Question

I have been part of the organization I work in for the past year and a half or so. The company basically writes Perl code and they have large amounts of legacy code which originally prevented the company from moving forward with any code changes. My first observation with the existing code was non existence of Modularity.

Over the time I worked here I, with the help of a few (who left the company), did a lot of hardwork Modularizing all the core sections of the application. I believe that we now have about 70% of the core systems modularized, coherent and layered. At this point in time I am accused of complicating the system design and everything I try to do is sort of looked at with suspicion.

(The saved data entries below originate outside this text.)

PET-OMAD-S (machine-learned potential) predicts that InGaSe2 (I222, no. 23) has an atomic volume of 24 Å^3/atom.
DFT (PBEsol) predicts that CdZn3S2Se2 (R3m) (-1.2% biaxial strain in the (11-20) plane) (remark: doubtful) has a ⟨ε_∞⟩ of 6.847 and a zero-frequency electronic refractive index (directional average) of 2.617.
optB88-vdW predicts that Cu6SbAsSe8 (Amm2, no. 38) (+1.5% biaxial strain in the (001) plane, other dimensions held) has a DOS within ~0.4 eV of E_F of 0.530 states/eV per atom, an E(ε) − E(0) of 4.172 meV/atom and a mean in-plane stress σ_∥ (positive = tensile) of 1.724 GPa.
LDA (VWN) gives a sheet of NaGaSSe a DOS within ~0.2 eV of E_F of 1.302 states/eV per atom.
DFT (PBEsol) predicts that Ge3Si3N8 (P-6, no. 174) (+2% biaxial strain in the (0001) plane, other dimensions held) has an E(ε) − E(0) of 13.77 meV/atom and a mean in-plane stress σ_∥ (positive = tensile) of 9.467 GPa.
DFT-LDA gives osbornite (TiN) (remark: without LO-TO splitting) a highest optical phonon frequency at Γ of 554 cm⁻¹.
DFT (PBEsol) predicts that LiCo2GaO4 (C2/m, no. 12) (remark: doubtful) has a DOS within ~0.2 eV of E_F of 0.088 states/eV per atom.
DFT (PBE) gives WO3 (R-3c) (on the lattice of TeO3) an average nearest-neighbour interatomic distance of 1.908 angstrom and a mean W-site bond distance (CN = 6) of 1.908 angstrom.
DFT (PBE) predicts that 2H-GaSb (+1.2% biaxial strain in the (0001) plane) has an atomic volume of 31 Å^3/atom.
WC predicts that SrLaGaO4 (I4mm) (+0.5% biaxial strain in the (110) plane) has a computed E_g^dir of 3.497 eV.
DFT (PBE) predicts that ε-Cu3Sn (Pmmn, no. 59) has a formation energy per atom of 0.0 eV atom⁻¹. As measured, it has a formation enthalpy of -32.8 kJ/mol (orthorhombic Cu3Ti type).
DFT (PBE) gives PtCu5 (C2/m, no. 12) a ρ of 11.19 g cm⁻³, an average nearest-neighbour interatomic distance of 2.599 angstrom, a lattice parameter a of 4.529 angstrom, a unit-cell edge length b of 7.875 angstrom, a lattice constant c of 4.510 angstrom and a conventional unit cell angle β of 108.9 °.
DFT (PBE) predicts that AgNbWO6 (R3, no. 146) has a ρ of 6.611 g cm⁻³, an average nearest-neighbour interatomic distance of 1.929 angstrom, a lattice parameter a of 5.521 angstrom, a lattice constant c of 13.72 angstrom and a mean Ag-site bond distance (CN = 6) of 2.577 angstrom.
GFN1-xTB (tight binding) predicts that In2Ga3AlN6 (P3m1, no. 156) has an elastic tensor component C44 of 31.50 GPa, a Poisson's ratio (Voigt–Reuss–Hill average) of 0.309, a Vickers hardness (empirical model) of 6.028 GPa, a polycrystalline longitudinal sound velocity of 5.187 km/s, a polycrystalline transverse sound velocity of 2.728 km/s and an elastic Debye temperature θ_D of 375.2 K.
r2SCAN+rVV10 predicts that B2 CoFe (Pm-3m, no. 221) (+2% biaxial strain in the (001) plane, other dimensions held) has a magnetic moment of 2.4 μ_B/atom. In the lab, unstrained Fe0.5Co0.5 (Pm-3m) shows a saturation moment per atom of 2.42 μB (magnetization).
DFT (PBEsol) predicts that MnSiN2 (Pna2_1, no. 33) (spins alternating (001) planes) has an atomic volume of 10 Å^3/atom. In the lab, MnSiN2 (Pna21) shows a volume of 10.83 Å³/atom (diffraction).
SevenNet-0 (machine-learned potential) predicts that NaVO2 (C2/m, no. 12) (+1% biaxial strain in the (001) plane) has an E(ε) − E(0) of 1.594 meV/atom and a mean in-plane stress σ_∥ (positive = tensile) of 2.275 GPa.
WC gives Cd3SeTe2 (P-3m1) (remark: doubtful) a DOS within ~0.2 eV of E_F of 0.346 states/eV per atom.
SevenNet-l3i5+D3(BJ) (machine-learned potential) gives cubic BaTiO3 (Pm-3m) an atomic volume of 13 Å^3/atom. In experiments on it, the volume is 12.87 Å³/atom (diffraction).
DFT (PBE) gives a sheet of WPtTe4 a DOS within ~0.2 eV of E_F of 0.778 states/eV per atom.
PBE+D3(BJ) gives Ca2H2ClBr (P4mm, no. 99) an elastic tensor component C33 of 32.43 GPa and an elastic tensor component C44 of 30.57 GPa.
LDA+U gives TiMo2TaO8 (Pmm2) a DOS within ~0.4 eV of E_F of 0.295 states/eV per atom.
DFT (PBEsol) predicts that IrNiGe2 (Pmn2_1, no. 31) (-1% biaxial strain in the (001) plane) has a lattice parameter a of 3.546 angstrom, a unit-cell edge length b of 5.278 angstrom, a lattice constant c of 6.110 angstrom, a ρ of 11.50 g cm⁻³, an average nearest-neighbour interatomic distance of 2.400 angstrom and a minimum distance from Ge to its nearest neighbors of 2.396 angstrom.
DFT-LDA gives Ta2NbC3 (Ima2, no. 46) a DOS within ~0.4 eV of E_F of 0.568 states/eV per atom.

To design these systems I applied all the best design approaches(patterns) and methodologies(SOLID) available or known to me. When I wrote it, it was all appreciated but now the developers want to revert back to what they believe as simpler methodologies(which basically involves having large single classes, doing 100's of things). I still do not believe that those approaches are actually going to lead to simpler design but no one is actually ready to listen.

To give an example, our code basically loads a bunch of files during its lifetime. Traditionally the class handled a lot of things like loading the file, repeatedly checking if the file has changed, is the right version of the file loaded etc. We also load a different set of files for test cases to ensure that it is working fine. All this was done very un organized fashion earlier. Every one created their own version of the file. There were lots of versions of these files and they were un manageable. I introduced a subsystem that will load you the right file(do the version verifications) given a name and a configuration that will tell all the versions of the file available. It eventually ensured that only two to three versions of the files are used across all the test cases. It basically follows a facade and factory pattern where the loader will create the right file object, which will have interface to load, save and should_reload. It was eventually even used to load contents from CouchDB as they only represent a document. This is now too complicated for the developers and no one really reads the code or the documentation I wrote. I do agree that going back to our old system will remove one sub system but will bring back the problem of un manageable number of files.

At this juncture I find myself quite unsure of all the things I have learnt. I find myself not really interested in suggesting any improvements as my solution will only be accused of being too complicated.

What do you think I can do at this point in time?